> Your objective
According to the AWS CloudWatch notes below, for how long is CloudWatch alarm history stored?

AWS CloudWatch

  • AWS CloudWatch monitors AWS resources and applications in real-time.
  • CloudWatch can be used to collect and track metrics, which are the variables to be measured for resources and applications.
  • CloudWatch alarms can be configured
    • to send notifications or
    • to automatically make changes to the resources based on defined rules
  • In addition to monitoring the built-in metrics that come with AWS, custom metrics can also be monitored
  • CloudWatch provides system-wide visibility into resource utilization, application performance, and operational health.
  • By default, CloudWatch stores the log data indefinitely , and the retention can be changed for each log group at any time
  • CloudWatch Alarm history is stored for only 14 days

Required Mainly for SysOps Associate & DevOps Professional Exam

CloudWatch Architecture

  • CloudWatch collects various metrics from various resources
  • These metrics, as statistics, are available to the user through Console, CLI
  • CloudWatch allows creation of alarms with defined rules
    • to perform actions to auto scaling or stop, start, or terminate instances
    • to send notifications using SNS actions on your behalf

CloudWatch Concepts

Metrics

  • Metric is the fundamental concept in CloudWatch.
  • Uniquely defined by a name, a namespace, and one or more dimensions
  • Represents a time-ordered set of data points published to CloudWatch.
  • Each data point has a time stamp, and (optionally) a unit of measure
  • Data points can be either custom metrics or metrics from other

    services in AWS.

  • Statistics can be retrieved about those data points as an ordered set of time-series data that occur within a specified time window.

> Extracted material

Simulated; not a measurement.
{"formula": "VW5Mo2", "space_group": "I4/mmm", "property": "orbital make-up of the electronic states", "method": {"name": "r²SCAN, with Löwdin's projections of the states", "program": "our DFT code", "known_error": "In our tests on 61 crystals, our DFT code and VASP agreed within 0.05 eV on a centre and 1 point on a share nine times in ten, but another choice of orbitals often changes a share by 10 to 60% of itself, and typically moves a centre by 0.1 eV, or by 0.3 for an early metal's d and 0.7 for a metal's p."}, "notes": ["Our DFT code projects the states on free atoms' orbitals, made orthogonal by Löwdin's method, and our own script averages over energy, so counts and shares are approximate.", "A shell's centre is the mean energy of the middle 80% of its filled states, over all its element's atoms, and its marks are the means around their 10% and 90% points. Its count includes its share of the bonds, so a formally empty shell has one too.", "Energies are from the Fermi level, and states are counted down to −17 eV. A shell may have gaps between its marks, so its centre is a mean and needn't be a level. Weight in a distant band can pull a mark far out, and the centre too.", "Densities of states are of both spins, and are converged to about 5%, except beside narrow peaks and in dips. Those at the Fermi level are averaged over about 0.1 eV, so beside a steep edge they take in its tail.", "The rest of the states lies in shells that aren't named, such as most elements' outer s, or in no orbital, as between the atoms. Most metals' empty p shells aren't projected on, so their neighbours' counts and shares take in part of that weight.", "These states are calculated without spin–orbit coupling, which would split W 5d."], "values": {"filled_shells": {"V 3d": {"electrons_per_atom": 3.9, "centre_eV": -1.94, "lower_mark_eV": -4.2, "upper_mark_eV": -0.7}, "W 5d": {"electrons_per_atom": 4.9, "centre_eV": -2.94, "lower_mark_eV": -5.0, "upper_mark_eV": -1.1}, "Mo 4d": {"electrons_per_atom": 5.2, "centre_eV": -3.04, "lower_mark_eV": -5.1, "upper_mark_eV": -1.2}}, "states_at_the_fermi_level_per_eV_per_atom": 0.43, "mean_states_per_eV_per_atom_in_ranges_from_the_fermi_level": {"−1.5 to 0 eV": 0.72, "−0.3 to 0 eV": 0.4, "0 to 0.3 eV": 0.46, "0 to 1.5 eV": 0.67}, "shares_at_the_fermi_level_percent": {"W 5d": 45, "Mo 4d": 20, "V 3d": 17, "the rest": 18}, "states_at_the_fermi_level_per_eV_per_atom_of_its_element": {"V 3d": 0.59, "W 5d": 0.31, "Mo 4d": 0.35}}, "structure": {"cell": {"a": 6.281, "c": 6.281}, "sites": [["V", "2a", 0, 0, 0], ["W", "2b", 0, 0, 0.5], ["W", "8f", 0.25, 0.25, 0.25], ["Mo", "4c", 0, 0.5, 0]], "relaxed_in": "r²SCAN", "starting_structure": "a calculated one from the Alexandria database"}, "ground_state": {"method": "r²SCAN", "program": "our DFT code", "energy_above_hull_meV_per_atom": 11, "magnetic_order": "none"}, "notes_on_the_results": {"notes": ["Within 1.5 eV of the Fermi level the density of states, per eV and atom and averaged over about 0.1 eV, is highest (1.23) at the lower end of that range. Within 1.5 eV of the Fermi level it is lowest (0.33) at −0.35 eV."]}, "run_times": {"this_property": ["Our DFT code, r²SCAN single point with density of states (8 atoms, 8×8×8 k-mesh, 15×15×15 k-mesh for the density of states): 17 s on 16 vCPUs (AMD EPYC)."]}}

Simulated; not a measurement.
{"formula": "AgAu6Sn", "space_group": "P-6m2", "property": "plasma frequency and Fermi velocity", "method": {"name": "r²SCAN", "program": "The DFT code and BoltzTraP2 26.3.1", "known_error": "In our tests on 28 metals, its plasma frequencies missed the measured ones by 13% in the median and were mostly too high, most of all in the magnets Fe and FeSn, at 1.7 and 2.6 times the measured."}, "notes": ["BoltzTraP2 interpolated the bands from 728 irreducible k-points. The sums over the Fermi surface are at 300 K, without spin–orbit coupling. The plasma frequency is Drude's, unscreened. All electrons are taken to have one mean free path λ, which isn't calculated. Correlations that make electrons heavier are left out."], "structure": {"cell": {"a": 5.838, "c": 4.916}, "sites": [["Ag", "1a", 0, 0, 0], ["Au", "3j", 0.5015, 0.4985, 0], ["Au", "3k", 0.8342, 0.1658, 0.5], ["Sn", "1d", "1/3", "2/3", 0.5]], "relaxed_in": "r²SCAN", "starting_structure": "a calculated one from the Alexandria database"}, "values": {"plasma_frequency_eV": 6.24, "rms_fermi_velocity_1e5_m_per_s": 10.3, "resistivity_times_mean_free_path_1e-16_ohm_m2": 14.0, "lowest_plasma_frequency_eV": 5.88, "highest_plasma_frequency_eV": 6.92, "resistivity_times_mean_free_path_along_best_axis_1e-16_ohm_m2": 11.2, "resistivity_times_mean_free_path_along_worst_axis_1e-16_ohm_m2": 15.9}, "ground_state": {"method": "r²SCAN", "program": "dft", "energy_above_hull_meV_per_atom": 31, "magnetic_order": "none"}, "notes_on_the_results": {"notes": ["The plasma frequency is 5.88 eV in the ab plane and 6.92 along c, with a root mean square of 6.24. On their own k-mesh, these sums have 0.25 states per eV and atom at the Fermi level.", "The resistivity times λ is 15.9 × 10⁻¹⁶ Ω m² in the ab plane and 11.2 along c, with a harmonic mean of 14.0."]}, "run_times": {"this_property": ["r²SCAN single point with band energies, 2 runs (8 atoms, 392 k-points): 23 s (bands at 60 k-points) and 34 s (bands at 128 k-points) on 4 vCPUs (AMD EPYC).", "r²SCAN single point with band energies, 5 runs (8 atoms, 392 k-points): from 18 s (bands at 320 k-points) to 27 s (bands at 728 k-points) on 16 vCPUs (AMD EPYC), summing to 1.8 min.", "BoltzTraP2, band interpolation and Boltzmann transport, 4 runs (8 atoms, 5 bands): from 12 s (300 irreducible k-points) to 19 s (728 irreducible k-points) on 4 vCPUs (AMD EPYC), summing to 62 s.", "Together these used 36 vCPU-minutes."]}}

==

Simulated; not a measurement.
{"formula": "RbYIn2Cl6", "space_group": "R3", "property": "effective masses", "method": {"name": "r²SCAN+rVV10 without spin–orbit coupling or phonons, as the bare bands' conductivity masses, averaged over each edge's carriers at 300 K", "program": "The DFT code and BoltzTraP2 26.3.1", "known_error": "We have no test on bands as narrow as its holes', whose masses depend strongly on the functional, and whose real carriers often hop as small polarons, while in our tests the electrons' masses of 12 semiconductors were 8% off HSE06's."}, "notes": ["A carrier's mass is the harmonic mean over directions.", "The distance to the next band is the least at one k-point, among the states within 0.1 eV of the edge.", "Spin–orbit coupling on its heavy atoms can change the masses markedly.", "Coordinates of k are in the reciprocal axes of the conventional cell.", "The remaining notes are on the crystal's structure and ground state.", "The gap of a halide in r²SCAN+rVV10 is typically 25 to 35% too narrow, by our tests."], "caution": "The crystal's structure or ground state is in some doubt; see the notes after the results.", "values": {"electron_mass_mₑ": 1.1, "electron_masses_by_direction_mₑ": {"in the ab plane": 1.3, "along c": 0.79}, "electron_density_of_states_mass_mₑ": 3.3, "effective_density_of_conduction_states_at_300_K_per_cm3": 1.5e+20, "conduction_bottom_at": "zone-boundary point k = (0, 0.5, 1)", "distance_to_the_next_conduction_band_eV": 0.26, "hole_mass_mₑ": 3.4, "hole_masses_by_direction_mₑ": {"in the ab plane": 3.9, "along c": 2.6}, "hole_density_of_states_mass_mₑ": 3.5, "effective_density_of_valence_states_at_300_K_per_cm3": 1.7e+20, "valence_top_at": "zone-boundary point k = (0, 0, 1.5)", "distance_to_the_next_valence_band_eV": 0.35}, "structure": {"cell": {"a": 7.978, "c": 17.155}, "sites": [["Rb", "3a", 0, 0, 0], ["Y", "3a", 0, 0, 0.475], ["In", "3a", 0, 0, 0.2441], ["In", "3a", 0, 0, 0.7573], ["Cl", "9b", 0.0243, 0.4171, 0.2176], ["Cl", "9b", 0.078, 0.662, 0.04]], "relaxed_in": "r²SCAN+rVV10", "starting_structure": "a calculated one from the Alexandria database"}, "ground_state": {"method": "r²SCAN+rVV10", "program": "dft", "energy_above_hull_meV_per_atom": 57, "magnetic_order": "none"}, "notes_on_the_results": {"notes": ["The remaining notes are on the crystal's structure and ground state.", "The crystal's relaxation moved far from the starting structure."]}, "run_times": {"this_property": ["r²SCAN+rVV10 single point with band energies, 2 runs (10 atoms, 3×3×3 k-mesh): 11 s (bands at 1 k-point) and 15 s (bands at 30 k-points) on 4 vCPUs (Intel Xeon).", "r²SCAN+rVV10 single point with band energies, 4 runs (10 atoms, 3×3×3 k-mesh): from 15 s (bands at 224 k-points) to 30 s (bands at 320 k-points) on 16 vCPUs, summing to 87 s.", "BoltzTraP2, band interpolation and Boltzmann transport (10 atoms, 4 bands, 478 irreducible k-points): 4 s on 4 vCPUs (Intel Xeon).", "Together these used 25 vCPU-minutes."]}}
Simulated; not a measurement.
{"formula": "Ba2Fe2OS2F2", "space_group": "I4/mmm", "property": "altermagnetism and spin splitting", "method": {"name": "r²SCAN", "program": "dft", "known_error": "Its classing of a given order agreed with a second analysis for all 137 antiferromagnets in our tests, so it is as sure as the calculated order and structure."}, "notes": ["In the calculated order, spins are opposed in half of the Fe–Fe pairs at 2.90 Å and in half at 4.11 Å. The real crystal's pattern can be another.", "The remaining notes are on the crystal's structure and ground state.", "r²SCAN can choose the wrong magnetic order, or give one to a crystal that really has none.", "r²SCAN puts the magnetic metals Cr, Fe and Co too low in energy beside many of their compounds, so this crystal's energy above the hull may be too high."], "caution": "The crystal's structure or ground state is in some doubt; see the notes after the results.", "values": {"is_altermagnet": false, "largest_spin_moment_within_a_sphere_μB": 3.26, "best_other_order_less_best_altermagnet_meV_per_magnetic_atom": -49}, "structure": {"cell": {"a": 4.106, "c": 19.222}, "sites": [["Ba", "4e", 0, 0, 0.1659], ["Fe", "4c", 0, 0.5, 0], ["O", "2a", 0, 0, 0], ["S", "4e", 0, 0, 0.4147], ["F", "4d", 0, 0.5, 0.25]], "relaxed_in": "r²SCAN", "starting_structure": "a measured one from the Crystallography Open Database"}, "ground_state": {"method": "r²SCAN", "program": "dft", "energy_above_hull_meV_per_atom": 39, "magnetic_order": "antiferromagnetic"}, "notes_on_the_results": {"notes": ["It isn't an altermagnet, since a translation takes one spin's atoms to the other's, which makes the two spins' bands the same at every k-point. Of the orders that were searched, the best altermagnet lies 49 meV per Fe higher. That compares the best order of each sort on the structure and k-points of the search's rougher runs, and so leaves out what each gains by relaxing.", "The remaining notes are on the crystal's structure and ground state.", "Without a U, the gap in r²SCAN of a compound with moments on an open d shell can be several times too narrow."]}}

> Result of this task
Only 14 days.